* [WORK ORDER]:
According to the text on the isSorted function below, for which array sizes does the base case return true?

* [EXTRACT TO READ]:
*** Begin section ***
Is Sorted

#include <iostream>
using namespace std;

bool isSorted(int arr[], int size) {

    // Base case: If the array is empty (size == 0) or has only one element (size == 1),
    // it is considered sorted, so return true.
    if(size == 0 || size == 1) {
        return true;
    }

    // Check if the first element is greater than the second element.
    // If so, the array is not sorted, so return false.
    if(arr[0] > arr[1])
        return false;

    // Recursive case:
    // If the first two elements are in order, recursively check the remaining part of the array
    // (i.e., the array starting from the next element, `arr + 1`, with size reduced by 1).
    bool remainingPart = isSorted(arr + 1, size - 1);

    // Return the result of the recursive check for the remaining part of the array.
    return remainingPart;
}

int main() {
    int arr[] = {1, 2, 3, 4, 5};  // Example: sorted array
    int size = sizeof(arr) / sizeof(arr[0]);

    if(isSorted(arr, size)) {
        cout << "Array is sorted." << endl;
    } else {
        cout << "Array is not sorted." << endl;
    }

    return 0;
}

Example Walkthrough:

Consider the input array arr[] = {1, 2, 3, 4, 5} and size = 5:

First Call: isSorted(arr, 5)
- arr[0] = 1, arr[1] = 2, since 1 <= 2, call isSorted(arr + 1, 4).
Second Call: isSorted(arr + 1, 4)
- Now arr[0] = 2, arr[1] = 3, since 2 <= 3, call isSorted(arr + 1, 3).
Third Call: isSorted(arr + 2, 3)
- Now arr[0] = 3, arr[1] = 4, since 3 <= 4, call isSorted(arr + 1, 2).
Fourth Call: isSorted(arr + 3, 2)
- Now arr[0] = 4, arr[1] = 5, since 4 <= 5, call isSorted(arr + 1, 1).
Fifth Call: isSorted(arr + 4, 1)
- Base case: Since size = 1, return true.

Output

Array is sorted.

Example with Unsorted Array:

For arr[] = {1, 3, 2, 4} and size = 4:

First Call: isSorted(arr, 4)
- arr[0] = 1, arr[1] = 3, since 1 <= 3, call isSorted(arr + 1, 3).
Second Call: isSorted(arr + 1, 3)
- Now arr[0] = 3, arr[1] = 2, since 3 > 2, return false

Output

Array is not sorted.
*** End section ***
* [SUPPLIED MATERIAL]:
*** Begin section ***
Trigonal Ti2Ni3Cu3 from first principles

The starting structure is a calculated one from the Alexandria database (agm005577376).

Method
The geometry is from r2SCAN (our DFT code, 500 eV cutoff) under symmetry constraints. Single-point runs followed with the hybrid HSE06 (our DFT code). Values from PBEsol (our DFT code) and the machine-learned potential MACE-MPA-0 follow a separate relaxation.

Computing times, on virtual CPUs of a shared AMD EPYC server
Method | k-points | One run
r2SCAN (our DFT code) | 8×8×8 | 1.8 min on 1 CPU
r2SCAN (VASP) | 8×8×8 | not given
PBEsol (our DFT code) | 8×8×8 | 56 s on 1 CPU
r2SCAN (our DFT code, second run) | 8×8×8 | 62 s on 1 CPU
HSE06 (our DFT code) | 8×8×8 | 2.6 min on 8 CPUs
HISS (our DFT code) | 8×8×8 | 2.9 min on 8 CPUs
MACE-MPA-0 | n/a | under 1 s on 1 CPU
One run is the wall time to compute the 8-atom cell from scratch, at fixed geometry with those k-points, plus any analysis of its bands, orbitals and charges, which differs between methods.

The properties listed below are for a state with no moment on Ni. HSE06 tends to make a metal's bands too wide and its moments too large, so a GGA is often nearer to measurement. The density of states is a broadened average over interpolated bands, and can be 20% or more from the value at the Fermi level itself.

Structure
Trigonal, R32 (No. 155, hexagonal axes), with a = 6.775 Å, c = 7.358 Å
Ti 6c (0, 0, 0.227)
Ni 9d (0, 0.2959, 0)
Cu 9e (0, 0.7406, 1/2)

Properties
Property | r2SCAN | HSE06 | PBEsol | MACE-MPA-0
Formation energy (eV/atom) | −0.261 | n/a | −0.285 | −0.250
Volume per atom (Å³) | 12.19 | n/a | 12.04 | 12.61
Bulk modulus (GPa) | n/a | n/a | 182 | 160
Density of states at E_F (states/eV per atom) | 0.47 | 0.32 | 0.49 | n/a
Shear modulus (GPa) | n/a | n/a | 59 | 46
Debye temperature from elasticity (K) | n/a | n/a | 396 | 354
Highest phonon at Γ (cm⁻¹) | n/a | n/a | 346 | 310

It has no band gap in r2SCAN, and the states at the Fermi level are mainly Ni d and Ti d. It has none in HSE06 or HISS either. The force field EAM disagrees on the shear modulus, giving 19 GPa.

Stability
At 0 K, PBEsol finds no imaginary vibration at the zone centre.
*** End section ***
* [TASK OUTPUT]:
Sizes 0 and 1.